§ **Problem description**: List each different four-digit year that appears in the text below about the Aztecs and Cortés, in order of first appearance.

This is a simplified version of Professor Gordon Brotherson’s answer to the original question asked by Applecroft Primary School (see link below).

Pic 1: Part of a folding screen mural showing the meeting of two worlds in 1519, completed in 1976 by Roberto Cueva del Río, who died in 1988; notice Malinche’s key position!
Pic 1: Part of a folding screen mural showing the meeting of two worlds in 1519, completed in 1976 by Roberto Cueva del Río, who died in 1988; notice Malinche’s key position! (Click on image to enlarge)

This is a great question: you may not have realised it when you asked it, but it opens up a whole area of doubt and debate, because no-one knows for sure if the Aztecs DID think Cortés was a god in the first place! This whole idea suited the Spanish down to the ground, so they could justify conquering the Aztecs and introducing them to the Christian god (who they fanatically thought was superior to any local gods). When one people conquer another, we usually only hear the side of the conquerors, not that of the conquered. When we look at what the Aztecs themselves wrote and said - before the Conquest and after it - we find that the evidence points the other way:-

Pic 2: The entry for 3 Flint 1508 from Codex Aubin
Pic 2: The entry for 3 Flint 1508 from Codex Aubin (Click on image to enlarge)

§ **Provided material**:
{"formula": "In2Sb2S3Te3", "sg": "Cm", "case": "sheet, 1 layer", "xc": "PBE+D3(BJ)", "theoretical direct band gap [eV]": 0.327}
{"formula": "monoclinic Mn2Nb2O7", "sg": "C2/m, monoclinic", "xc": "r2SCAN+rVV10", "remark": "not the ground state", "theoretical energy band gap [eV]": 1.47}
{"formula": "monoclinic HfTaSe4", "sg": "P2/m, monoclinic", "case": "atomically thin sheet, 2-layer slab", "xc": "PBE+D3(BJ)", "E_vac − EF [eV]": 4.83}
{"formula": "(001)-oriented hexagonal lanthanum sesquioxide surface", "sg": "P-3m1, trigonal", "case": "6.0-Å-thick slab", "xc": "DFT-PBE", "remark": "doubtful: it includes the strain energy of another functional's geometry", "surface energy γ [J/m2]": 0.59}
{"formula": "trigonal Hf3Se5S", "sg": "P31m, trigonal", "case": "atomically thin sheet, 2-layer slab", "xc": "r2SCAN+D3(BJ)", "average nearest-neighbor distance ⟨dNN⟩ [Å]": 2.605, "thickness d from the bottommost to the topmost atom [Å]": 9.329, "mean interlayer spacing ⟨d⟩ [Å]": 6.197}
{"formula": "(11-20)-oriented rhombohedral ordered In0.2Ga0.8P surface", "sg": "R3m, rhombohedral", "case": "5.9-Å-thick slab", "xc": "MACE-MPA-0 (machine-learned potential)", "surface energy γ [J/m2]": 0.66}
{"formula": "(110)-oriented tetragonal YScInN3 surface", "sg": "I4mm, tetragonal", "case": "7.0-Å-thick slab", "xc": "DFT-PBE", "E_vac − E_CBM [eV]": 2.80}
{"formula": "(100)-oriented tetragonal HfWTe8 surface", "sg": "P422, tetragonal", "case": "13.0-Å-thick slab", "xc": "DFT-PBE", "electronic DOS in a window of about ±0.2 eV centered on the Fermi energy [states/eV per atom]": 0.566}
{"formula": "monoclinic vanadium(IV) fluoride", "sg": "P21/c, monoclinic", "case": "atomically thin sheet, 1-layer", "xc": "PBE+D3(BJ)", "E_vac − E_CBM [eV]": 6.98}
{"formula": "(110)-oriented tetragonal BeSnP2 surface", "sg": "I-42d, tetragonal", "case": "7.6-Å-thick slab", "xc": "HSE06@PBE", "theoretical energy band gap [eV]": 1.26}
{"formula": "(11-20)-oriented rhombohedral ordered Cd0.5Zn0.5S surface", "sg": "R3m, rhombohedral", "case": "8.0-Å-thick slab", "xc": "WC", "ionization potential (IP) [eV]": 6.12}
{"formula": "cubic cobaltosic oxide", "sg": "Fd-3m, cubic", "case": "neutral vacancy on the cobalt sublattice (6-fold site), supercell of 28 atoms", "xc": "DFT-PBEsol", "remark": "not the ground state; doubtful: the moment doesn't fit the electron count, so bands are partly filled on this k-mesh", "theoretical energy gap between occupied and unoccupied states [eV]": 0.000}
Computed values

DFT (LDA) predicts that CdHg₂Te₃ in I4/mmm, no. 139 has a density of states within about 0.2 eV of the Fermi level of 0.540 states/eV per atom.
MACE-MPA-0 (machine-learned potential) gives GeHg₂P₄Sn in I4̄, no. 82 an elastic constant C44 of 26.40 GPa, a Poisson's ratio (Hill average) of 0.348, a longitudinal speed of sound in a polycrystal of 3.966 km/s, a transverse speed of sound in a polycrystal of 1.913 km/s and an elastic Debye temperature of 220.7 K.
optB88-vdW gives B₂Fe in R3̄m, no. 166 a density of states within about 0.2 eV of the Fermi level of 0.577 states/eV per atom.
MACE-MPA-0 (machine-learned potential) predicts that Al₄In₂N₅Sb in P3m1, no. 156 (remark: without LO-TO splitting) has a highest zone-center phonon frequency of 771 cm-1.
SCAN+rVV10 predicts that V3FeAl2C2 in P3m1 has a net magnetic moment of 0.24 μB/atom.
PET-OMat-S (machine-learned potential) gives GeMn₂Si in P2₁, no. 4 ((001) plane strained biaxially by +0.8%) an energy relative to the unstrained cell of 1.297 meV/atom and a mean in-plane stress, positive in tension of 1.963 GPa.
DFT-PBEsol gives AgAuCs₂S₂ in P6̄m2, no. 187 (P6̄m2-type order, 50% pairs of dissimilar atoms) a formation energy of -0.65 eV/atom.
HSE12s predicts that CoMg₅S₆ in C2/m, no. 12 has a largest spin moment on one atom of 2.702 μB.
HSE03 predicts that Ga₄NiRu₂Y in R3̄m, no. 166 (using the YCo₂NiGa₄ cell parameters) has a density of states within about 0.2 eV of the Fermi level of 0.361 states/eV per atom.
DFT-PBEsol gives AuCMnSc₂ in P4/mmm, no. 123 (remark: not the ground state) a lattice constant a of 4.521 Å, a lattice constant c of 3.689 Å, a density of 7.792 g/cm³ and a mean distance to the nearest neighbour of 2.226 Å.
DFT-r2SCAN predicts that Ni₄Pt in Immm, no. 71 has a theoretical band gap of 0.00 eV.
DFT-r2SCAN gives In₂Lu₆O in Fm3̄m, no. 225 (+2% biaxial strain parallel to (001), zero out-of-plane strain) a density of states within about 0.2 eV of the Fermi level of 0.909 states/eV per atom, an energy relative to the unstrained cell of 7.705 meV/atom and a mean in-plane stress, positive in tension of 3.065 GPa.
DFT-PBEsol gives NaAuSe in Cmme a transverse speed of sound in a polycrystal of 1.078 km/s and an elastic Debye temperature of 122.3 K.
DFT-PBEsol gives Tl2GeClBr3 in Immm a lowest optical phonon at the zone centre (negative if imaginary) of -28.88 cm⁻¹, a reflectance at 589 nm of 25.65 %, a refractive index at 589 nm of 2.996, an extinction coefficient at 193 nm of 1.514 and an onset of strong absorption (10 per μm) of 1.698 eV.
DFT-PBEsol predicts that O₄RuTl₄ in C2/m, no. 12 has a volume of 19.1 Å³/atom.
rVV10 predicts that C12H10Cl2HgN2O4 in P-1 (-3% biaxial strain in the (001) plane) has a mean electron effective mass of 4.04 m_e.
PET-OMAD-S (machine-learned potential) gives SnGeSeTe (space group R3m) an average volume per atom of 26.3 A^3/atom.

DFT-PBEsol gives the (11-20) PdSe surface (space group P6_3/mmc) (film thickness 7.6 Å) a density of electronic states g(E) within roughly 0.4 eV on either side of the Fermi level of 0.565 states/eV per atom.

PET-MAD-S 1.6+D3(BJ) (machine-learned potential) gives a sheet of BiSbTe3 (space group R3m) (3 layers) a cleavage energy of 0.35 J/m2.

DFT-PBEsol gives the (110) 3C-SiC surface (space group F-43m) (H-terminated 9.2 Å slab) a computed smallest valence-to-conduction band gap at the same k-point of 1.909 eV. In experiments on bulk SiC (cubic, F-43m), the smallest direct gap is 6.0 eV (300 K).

==

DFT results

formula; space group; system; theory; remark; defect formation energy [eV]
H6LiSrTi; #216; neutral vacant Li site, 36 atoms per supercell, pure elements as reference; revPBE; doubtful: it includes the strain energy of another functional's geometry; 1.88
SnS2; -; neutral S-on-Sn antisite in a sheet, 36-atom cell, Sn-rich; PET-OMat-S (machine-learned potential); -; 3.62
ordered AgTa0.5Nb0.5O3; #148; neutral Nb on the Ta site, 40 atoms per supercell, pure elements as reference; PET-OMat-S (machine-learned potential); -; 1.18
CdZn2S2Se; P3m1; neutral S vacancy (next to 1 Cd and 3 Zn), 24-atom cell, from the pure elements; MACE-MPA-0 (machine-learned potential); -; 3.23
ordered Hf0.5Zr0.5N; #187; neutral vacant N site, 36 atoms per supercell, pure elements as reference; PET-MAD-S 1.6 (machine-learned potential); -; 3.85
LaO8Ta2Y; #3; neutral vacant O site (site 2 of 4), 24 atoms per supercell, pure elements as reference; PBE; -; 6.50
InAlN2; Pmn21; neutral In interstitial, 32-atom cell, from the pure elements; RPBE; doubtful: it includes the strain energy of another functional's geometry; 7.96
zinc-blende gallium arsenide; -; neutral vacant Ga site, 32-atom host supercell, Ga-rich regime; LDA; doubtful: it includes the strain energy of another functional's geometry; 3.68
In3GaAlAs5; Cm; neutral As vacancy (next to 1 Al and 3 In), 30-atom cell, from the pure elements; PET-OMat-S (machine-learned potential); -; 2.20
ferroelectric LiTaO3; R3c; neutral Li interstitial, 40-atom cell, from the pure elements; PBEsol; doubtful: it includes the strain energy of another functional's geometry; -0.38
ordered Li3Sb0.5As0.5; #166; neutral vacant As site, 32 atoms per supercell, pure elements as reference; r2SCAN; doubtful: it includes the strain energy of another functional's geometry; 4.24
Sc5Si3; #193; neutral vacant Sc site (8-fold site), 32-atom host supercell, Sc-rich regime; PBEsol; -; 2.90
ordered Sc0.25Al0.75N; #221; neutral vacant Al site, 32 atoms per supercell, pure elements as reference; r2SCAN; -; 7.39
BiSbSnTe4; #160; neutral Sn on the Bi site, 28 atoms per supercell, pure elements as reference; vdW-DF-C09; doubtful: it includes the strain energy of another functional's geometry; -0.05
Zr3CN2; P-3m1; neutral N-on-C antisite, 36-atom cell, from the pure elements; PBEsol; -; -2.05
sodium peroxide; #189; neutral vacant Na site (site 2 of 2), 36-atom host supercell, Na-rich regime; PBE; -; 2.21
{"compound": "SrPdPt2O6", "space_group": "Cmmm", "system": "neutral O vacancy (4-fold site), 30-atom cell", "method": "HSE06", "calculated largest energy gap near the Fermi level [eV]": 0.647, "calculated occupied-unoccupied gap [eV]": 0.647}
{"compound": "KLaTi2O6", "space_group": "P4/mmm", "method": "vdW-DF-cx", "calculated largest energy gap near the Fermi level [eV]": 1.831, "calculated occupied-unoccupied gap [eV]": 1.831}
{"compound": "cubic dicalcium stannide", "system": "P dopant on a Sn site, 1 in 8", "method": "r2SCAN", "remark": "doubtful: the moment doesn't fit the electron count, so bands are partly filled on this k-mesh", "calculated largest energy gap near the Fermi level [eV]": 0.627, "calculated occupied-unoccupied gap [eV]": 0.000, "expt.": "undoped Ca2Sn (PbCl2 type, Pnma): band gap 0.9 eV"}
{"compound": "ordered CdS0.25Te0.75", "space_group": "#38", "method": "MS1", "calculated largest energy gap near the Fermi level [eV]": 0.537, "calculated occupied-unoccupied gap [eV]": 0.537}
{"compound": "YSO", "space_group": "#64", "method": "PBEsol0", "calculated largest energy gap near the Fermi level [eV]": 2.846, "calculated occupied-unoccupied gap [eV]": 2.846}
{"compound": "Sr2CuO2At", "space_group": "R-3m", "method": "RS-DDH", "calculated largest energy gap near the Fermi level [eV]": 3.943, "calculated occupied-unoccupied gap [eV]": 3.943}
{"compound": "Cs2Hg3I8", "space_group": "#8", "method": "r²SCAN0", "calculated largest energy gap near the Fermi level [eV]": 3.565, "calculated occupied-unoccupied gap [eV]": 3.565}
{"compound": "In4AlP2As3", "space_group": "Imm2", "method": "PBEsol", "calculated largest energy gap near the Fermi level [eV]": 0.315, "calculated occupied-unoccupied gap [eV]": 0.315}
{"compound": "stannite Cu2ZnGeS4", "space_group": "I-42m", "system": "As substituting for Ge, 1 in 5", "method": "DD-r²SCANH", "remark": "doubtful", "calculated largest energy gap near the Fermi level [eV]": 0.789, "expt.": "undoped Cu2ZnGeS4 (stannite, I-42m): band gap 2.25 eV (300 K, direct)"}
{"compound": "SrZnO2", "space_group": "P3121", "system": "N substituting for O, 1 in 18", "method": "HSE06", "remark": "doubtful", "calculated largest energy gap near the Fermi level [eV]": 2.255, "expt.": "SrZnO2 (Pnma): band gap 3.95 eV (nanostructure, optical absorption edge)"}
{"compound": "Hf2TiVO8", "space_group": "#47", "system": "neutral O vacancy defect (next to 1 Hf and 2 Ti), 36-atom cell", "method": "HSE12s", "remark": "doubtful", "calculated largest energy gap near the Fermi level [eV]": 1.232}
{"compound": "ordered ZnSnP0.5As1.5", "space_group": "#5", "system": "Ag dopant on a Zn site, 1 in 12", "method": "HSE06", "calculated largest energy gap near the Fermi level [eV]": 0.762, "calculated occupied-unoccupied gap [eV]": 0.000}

§ **Response below**: 1519, 1976, 1988, 1508